— Activity —
Down to the final line, write out the data below exactly.

----

Computed values

compound	symmetry	case	method	V/N [Å³/atom]	observed
fct FePt	-	-	DFT-PBE	14.0	volume 13.80 Å³/atom (diffraction)
Ge2Se2SnTe	No. 156	-	rev-vdW-DF2	26.0	-
SnSe2	P63/mmc	-	PBE+D3(BJ)	24.4	SnSe2 (P-3m1): volume 25.73 Å³/atom (diffraction)
AsGaInN	No. 160	-	DFT-PBE	19.7	-
GeSnTe2	No. 8	-1% biaxial strain parallel to (100)	DFT-PBEsol	28.1	-
rutile ZnF2	P42/mnm	-	DFT-PBE	12.2	volume 11.56 Å³/atom (293 K, diffraction)
barium monoferrite (BaFe2S4)	I4/m	+1% uniaxial strain along [100]	DFT-PBE	22.5	-
TaSi3C4	P3m1	+1.5% uniaxial strain along [11-20]	DFT-PBE	11.5	-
Computed values

DFT-r2SCAN predicts that an O vacancy with added F near the interface of amorphous SiO2 on amorphous InGaZnO4 (model 2) (2.1 Å into the amorphous InGaZnO4 from interface 2) (remark: one site in one model; shallow levels aren't counted) has a charge state stable throughout the band gap of amorphous InGaZnO4 of 1 e.
HISS predicts that O-deficient site (V_O) with 2 F added, close to the a-Al2O3/a-InGaZnO4 interface (in the amorphous InGaZnO4, 2.4 Å away from interface 1) (remark: one site in one model; shallow levels aren't counted) has a charge state stable throughout the band gap of amorphous InGaZnO4 of 0.00 e.
DFT-r2SCAN gives a regular Ga atom (as a self-trapping site) near the interface of amorphous HfO2 on amorphous InGaZnO4 (within a-InGaZnO4, 6.4 Å beyond interface 1, first shell of 4 O) (remark: one site in one model; shallow levels aren't counted) a charge state stable throughout the band gap of amorphous InGaZnO4 of 0.00 e.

Sn2PtS5Se in P3m1 (+1% uniaxial strain along [0001]) was studied in HSE06@PBE, where its calculated band gap E_g equals 1.17 eV.
AlB3N4 in P-6m2, No. 187 (under 6 GPa) was studied in rev-vdW-DF2, where its volume per atom equals 9.5 Å^3/atom.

----

— Task answer —
Computed values

compound	symmetry	case	method	V/N [Å³/atom]	observed
fct FePt	-	-	DFT-PBE	14.0	volume 13.80 Å³/atom (diffraction)
Ge2Se2SnTe	No. 156	-	rev-vdW-DF2	26.0	-
SnSe2	P63/mmc	-	PBE+D3(BJ)	24.4	SnSe2 (P-3m1): volume 25.73 Å³/atom (diffraction)
AsGaInN	No. 160	-	DFT-PBE	19.7	-
GeSnTe2	No. 8	-1% biaxial strain parallel to (100)	DFT-PBEsol	28.1	-
rutile ZnF2	P42/mnm	-	DFT-PBE	12.2	volume 11.56 Å³/atom (293 K, diffraction)
barium monoferrite (BaFe2S4)	I4/m	+1% uniaxial strain along [100]	DFT-PBE	22.5	-
TaSi3C4	P3m1	+1.5% uniaxial strain along [11-20]	DFT-PBE	11.5	-
Computed values

DFT-r2SCAN predicts that an O vacancy with added F near the interface of amorphous SiO2 on amorphous InGaZnO4 (model 2) (2.1 Å into the amorphous InGaZnO4 from interface 2) (remark: one site in one model; shallow levels aren't counted) has a charge state stable throughout the band gap of amorphous InGaZnO4 of 1 e.
HISS predicts that O-deficient site (V_O) with 2 F added, close to the a-Al2O3/a-InGaZnO4 interface (in the amorphous InGaZnO4, 2.4 Å away from interface 1) (remark: one site in one model; shallow levels aren't counted) has a charge state stable throughout the band gap of amorphous InGaZnO4 of 0.00 e.
DFT-r2SCAN gives a regular Ga atom (as a self-trapping site) near the interface of amorphous HfO2 on amorphous InGaZnO4 (within a-InGaZnO4, 6.4 Å beyond interface 1, first shell of 4 O) (remark: one site in one model; shallow levels aren't counted) a charge state stable throughout the band gap of amorphous InGaZnO4 of 0.00 e.

Sn2PtS5Se in P3m1 (+1% uniaxial strain along [0001]) was studied in HSE06@PBE, where its calculated band gap E_g equals 1.17 eV.
AlB3N4 in P-6m2, No. 187 (under 6 GPa) was studied in rev-vdW-DF2, where its volume per atom equals 9.5 Å^3/atom.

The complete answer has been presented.